# PROBLEM REQUIREMENTS
Restating the records exactly is the whole task.

Stored items
*** Block opens ***
Calculated properties

In4PAs2Sb (P3m1, no. 156), Vac_In (q = 0) defect (next to 3 As and 1 Sb), 32-atom cell, from the pure elements; DFT (PBE) (remark: doubtful: it includes the strain energy of another functional's geometry); formation energy: 2.20 eV
GaAl5N6 (Cm, no. 8), Ga_Al (q = 0) defect (site 3 of 5), 36-atom cell, from the pure elements; DFT (r2SCAN); formation energy: 1.98 eV
Zr2CO (P4/mmm), (110) surface, 6.9 Å film; DFT (PBEsol); work function: 2.73 eV
TaMo2SnSe6S2 (P-6m2); PBE+D3(BJ); ΔEf: -0.57 eV atom⁻¹
phenacite-type trigermanium tetranitride, (0001) facet, 4.6 Å film; DFT (PBE); electron affinity: 5.50 eV
Hf2Mo2C3 (R3m, no. 160), B_i (q = 0) defect, 28-atom cell; DFT (PBE); electronic density of states near the Fermi level (within about 0.4 eV): 0.463 states/eV per atom
TaNb5N6 (P-6m2, no. 187), Ti_Nb defect (site 2 of 3), 20% Ti; DFT (r2SCAN); electronic density of states near the Fermi level (within about 0.4 eV): 0.289 states/eV per atom
WMoSeTe3 (C2/m, no. 12), 2D sheet, 1 layer; DFT (PBEsol) (remark: doubtful: it includes the strain energy of another functional's geometry); ΔEf: -0.28 eV atom⁻¹
orthorhombic molybdenum hemicarbide, (010) facet, 12.1 Å film; DFT (PBE); electronic density of states near the Fermi level (within about 0.2 eV): 0.660 states/eV per atom
AlIn3 (Pm-3m, no. 221); TPSS (remark: doubtful: the cell and its end members may not have kept one structure); alloy formation energy referenced to the Fm-3m phases of aluminum and indium: 126.9 meV per atom
PdSi (palladium monosilicide) (P213, no. 198), (001) facet, 4.8 Å film; DFT (PBEsol); electronic density of states near the Fermi level (within about 0.2 eV): 0.289 states/eV per atom
RuNiGeSi (P21); PET-OMat-S (machine-learned potential); bulk modulus K: 172 GPa
Al4HfZrC5 (Cm, no. 8); RPBE; electronic density of states near the Fermi level (within about 0.4 eV): 0.155 states/eV per atom
NbSi2 (niobium disilicide) (P3212, no. 153), Vac_Nb (q = 0) defect, 27-atom cell; DFT (PBE); electronic density of states near the Fermi level (within about 0.4 eV): 0.333 states/eV per atom
Na2SbNbO6 (Fm-3m); SevenNet-0 (machine-learned potential); atomic volume: 12.7 Å³ per atom
Al2NP (R3m), Se substituting for P, 1 in 7; DFT (PBE); computed energy gap between occupied and unoccupied states: 0.000 eV
B2 CoTi, (110) facet, 10.5 Å film; vdW-DF2; electronic density of states near the Fermi level (within about 0.2 eV): 0.880 states/eV per atom; spin polarisation in the vicinity of the Fermi level: 30.34 %; largest atomic spin magnetic moment: 0.746 μB
MoSSe (P-6m2), neutral S-on-Mo antisite (next to 6 Se), 24-atom cell; PBE0 (remark: doubtful: the step to a band edge, which was taken from another method's bands, may not hold here); computed energy gap between occupied and unoccupied states: 0.000 eV
Sn2S3Se (P3m1, no. 156), Vac_S (q = 0) defect (site 2 of 6), 36-atom cell; PBE+D3(BJ); mean outward NN displacement Δr around the defect: 0.052 Å; maximum atomic displacement in the host lattice: 0.672 Å
Hf2SSe2Te (Pm), sheet, 4 layers; r²SCAN+rVV10 (remark: doubtful); electron affinity: 5.02 eV
GeBi2Sb2Te7 (P3m1, no. 156), As_Te defect (site 2 of 7), 1 in 21; rev-vdW-DF2; cell length a: 4.317 Å; unit-cell parameter c: 23.65 Å; average nearest-neighbor distance at the 3-coordinate dopant site: 2.792 Å; relative change in mean atomic volume: -1.576 %
K4HgAsP (R3m, no. 160); DFT (r2SCAN); atomic volume: 36.9 Å³ per atom
GeAs (germanium monoarsenide) (I4mm, no. 107); AM05; computed band-gap energy: 0.00 eV; vs measured: GeAs (monoclinic layered, C2/m): band gap 0.8 eV (single crystal, 77 K, scanning tunnelling spectroscopy)
Pt2GeSi (Pmma, no. 51); DFT (PBE); atomic volume: 15.6 Å³ per atom
BiSbSeTe2 (Pm, no. 6), 2D sheet, 2 layers; r²SCAN+D3(BJ); computed band-gap energy: 0.61 eV
Ga2AlAsSb2 (P21, no. 4), In_Ga defect (next to 4 Sb), 1 in 8; PBEsol+D3(BJ); computed energy gap between occupied and unoccupied states: 0.000 eV
WSeTe (P-3m1, no. 164), 2D sheet, 2 layers; HSE06@PBE; computed band-gap energy: 1.32 eV
Mg3CdO4 (P-43m, no. 215); RPBE; GH: 33.26 GPa; polycrystalline Young's modulus (Hill): 89.54 GPa; max. Γ phonon freq. (computed cell): 498.9 cm⁻¹; excess enthalpy over a mechanical mixture of F-43m CdO and F-43m MgO: -6.535 meV per atom; νH: 0.346; polycrystalline longitudinal elastic wave velocity vl: 6.174 km s⁻¹
CoNiAl2 (P4/mmm), (110) surface, 8.0 Å film; CHGNet 0.3.0 (machine-learned potential); surface energy: 1.23 J/m2
CuPt-ordered Ga2PAs, Ge_Ga defect (next to 3 As and 1 P), 1 in 14; DFT (PBE); cell length a: 3.995 Å; unit-cell parameter c: 19.58 Å; average nearest-neighbor distance at the 4-coordinate dopant site: 2.478 Å; relative change in mean atomic volume: 1.298 %
Pt2STe (P21/m), (010) surface, 7.5 Å film; DFT (PBEsol); average nearest-neighbor distance: 2.367 Å; slab thickness between the outermost nuclei: 5.875 Å; shortest interatomic distance: 2.270 Å
wurtzite HgTe (P63mc), (10-10) surface, 12.0 Å film; PBEsol+D3; electron affinity: 4.06 eV; vs measured: HgTe (F-43m): electron affinity 5.5 eV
*** Block closes ***
# RESPONSE TO THIS TASK
Calculated properties

In4PAs2Sb (P3m1, no. 156), Vac_In (q = 0) defect (next to 3 As and 1 Sb), 32-atom cell, from the pure elements; DFT (PBE) (remark: doubtful: it includes the strain energy of another functional's geometry); formation energy: 2.20 eV
GaAl5N6 (Cm, no. 8), Ga_Al (q = 0) defect (site 3 of 5), 36-atom cell, from the pure elements; DFT (r2SCAN); formation energy: 1.98 eV
Zr2CO (P4/mmm), (110) surface, 6.9 Å film; DFT (PBEsol); work function: 2.73 eV
TaMo2SnSe6S2 (P-6m2); PBE+D3(BJ); ΔEf: -0.57 eV atom⁻¹
phenacite-type trigermanium tetranitride, (0001) facet, 4.6 Å film; DFT (PBE); electron affinity: 5.50 eV
Hf2Mo2C3 (R3m, no. 160), B_i (q = 0) defect, 28-atom cell; DFT (PBE); electronic density of states near the Fermi level (within about 0.4 eV): 0.463 states/eV per atom
TaNb5N6 (P-6m2, no. 187), Ti_Nb defect (site 2 of 3), 20% Ti; DFT (r2SCAN); electronic density of states near the Fermi level (within about 0.4 eV): 0.289 states/eV per atom
WMoSeTe3 (C2/m, no. 12), 2D sheet, 1 layer; DFT (PBEsol) (remark: doubtful: it includes the strain energy of another functional's geometry); ΔEf: -0.28 eV atom⁻¹
orthorhombic molybdenum hemicarbide, (010) facet, 12.1 Å film; DFT (PBE); electronic density of states near the Fermi level (within about 0.2 eV): 0.660 states/eV per atom
AlIn3 (Pm-3m, no. 221); TPSS (remark: doubtful: the cell and its end members may not have kept one structure); alloy formation energy referenced to the Fm-3m phases of aluminum and indium: 126.9 meV per atom
PdSi (palladium monosilicide) (P213, no. 198), (001) facet, 4.8 Å film; DFT (PBEsol); electronic density of states near the Fermi level (within about 0.2 eV): 0.289 states/eV per atom
RuNiGeSi (P21); PET-OMat-S (machine-learned potential); bulk modulus K: 172 GPa
Al4HfZrC5 (Cm, no. 8); RPBE; electronic density of states near the Fermi level (within about 0.4 eV): 0.155 states/eV per atom
NbSi2 (niobium disilicide) (P3212, no. 153), Vac_Nb (q = 0) defect, 27-atom cell; DFT (PBE); electronic density of states near the Fermi level (within about 0.4 eV): 0.333 states/eV per atom
Na2SbNbO6 (Fm-3m); SevenNet-0 (machine-learned potential); atomic volume: 12.7 Å³ per atom
Al2NP (R3m), Se substituting for P, 1 in 7; DFT (PBE); computed energy gap between occupied and unoccupied states: 0.000 eV
B2 CoTi, (110) facet, 10.5 Å film; vdW-DF2; electronic density of states near the Fermi level (within about 0.2 eV): 0.880 states/eV per atom; spin polarisation in the vicinity of the Fermi level: 30.34 %; largest atomic spin magnetic moment: 0.746 μB
MoSSe (P-6m2), neutral S-on-Mo antisite (next to 6 Se), 24-atom cell; PBE0 (remark: doubtful: the step to a band edge, which was taken from another method's bands, may not hold here); computed energy gap between occupied and unoccupied states: 0.000 eV
Sn2S3Se (P3m1, no. 156), Vac_S (q = 0) defect (site 2 of 6), 36-atom cell; PBE+D3(BJ); mean outward NN displacement Δr around the defect: 0.052 Å; maximum atomic displacement in the host lattice: 0.672 Å
Hf2SSe2Te (Pm), sheet, 4 layers; r²SCAN+rVV10 (remark: doubtful); electron affinity: 5.02 eV
GeBi2Sb2Te7 (P3m1, no. 156), As_Te defect (site 2 of 7), 1 in 21; rev-vdW-DF2; cell length a: 4.317 Å; unit-cell parameter c: 23.65 Å; average nearest-neighbor distance at the 3-coordinate dopant site: 2.792 Å; relative change in mean atomic volume: -1.576 %
K4HgAsP (R3m, no. 160); DFT (r2SCAN); atomic volume: 36.9 Å³ per atom
GeAs (germanium monoarsenide) (I4mm, no. 107); AM05; computed band-gap energy: 0.00 eV; vs measured: GeAs (monoclinic layered, C2/m): band gap 0.8 eV (single crystal, 77 K, scanning tunnelling spectroscopy)
Pt2GeSi (Pmma, no. 51); DFT (PBE); atomic volume: 15.6 Å³ per atom
BiSbSeTe2 (Pm, no. 6), 2D sheet, 2 layers; r²SCAN+D3(BJ); computed band-gap energy: 0.61 eV
Ga2AlAsSb2 (P21, no. 4), In_Ga defect (next to 4 Sb), 1 in 8; PBEsol+D3(BJ); computed energy gap between occupied and unoccupied states: 0.000 eV
WSeTe (P-3m1, no. 164), 2D sheet, 2 layers; HSE06@PBE; computed band-gap energy: 1.32 eV
Mg3CdO4 (P-43m, no. 215); RPBE; GH: 33.26 GPa; polycrystalline Young's modulus (Hill): 89.54 GPa; max. Γ phonon freq. (computed cell): 498.9 cm⁻¹; excess enthalpy over a mechanical mixture of F-43m CdO and F-43m MgO: -6.535 meV per atom; νH: 0.346; polycrystalline longitudinal elastic wave velocity vl: 6.174 km s⁻¹
CoNiAl2 (P4/mmm), (110) surface, 8.0 Å film; CHGNet 0.3.0 (machine-learned potential); surface energy: 1.23 J/m2
CuPt-ordered Ga2PAs, Ge_Ga defect (next to 3 As and 1 P), 1 in 14; DFT (PBE); cell length a: 3.995 Å; unit-cell parameter c: 19.58 Å; average nearest-neighbor distance at the 4-coordinate dopant site: 2.478 Å; relative change in mean atomic volume: 1.298 %
Pt2STe (P21/m), (010) surface, 7.5 Å film; DFT (PBEsol); average nearest-neighbor distance: 2.367 Å; slab thickness between the outermost nuclei: 5.875 Å; shortest interatomic distance: 2.270 Å
wurtzite HgTe (P63mc), (10-10) surface, 12.0 Å film; PBEsol+D3; electron affinity: 4.06 eV; vs measured: HgTe (F-43m): electron affinity 5.5 eV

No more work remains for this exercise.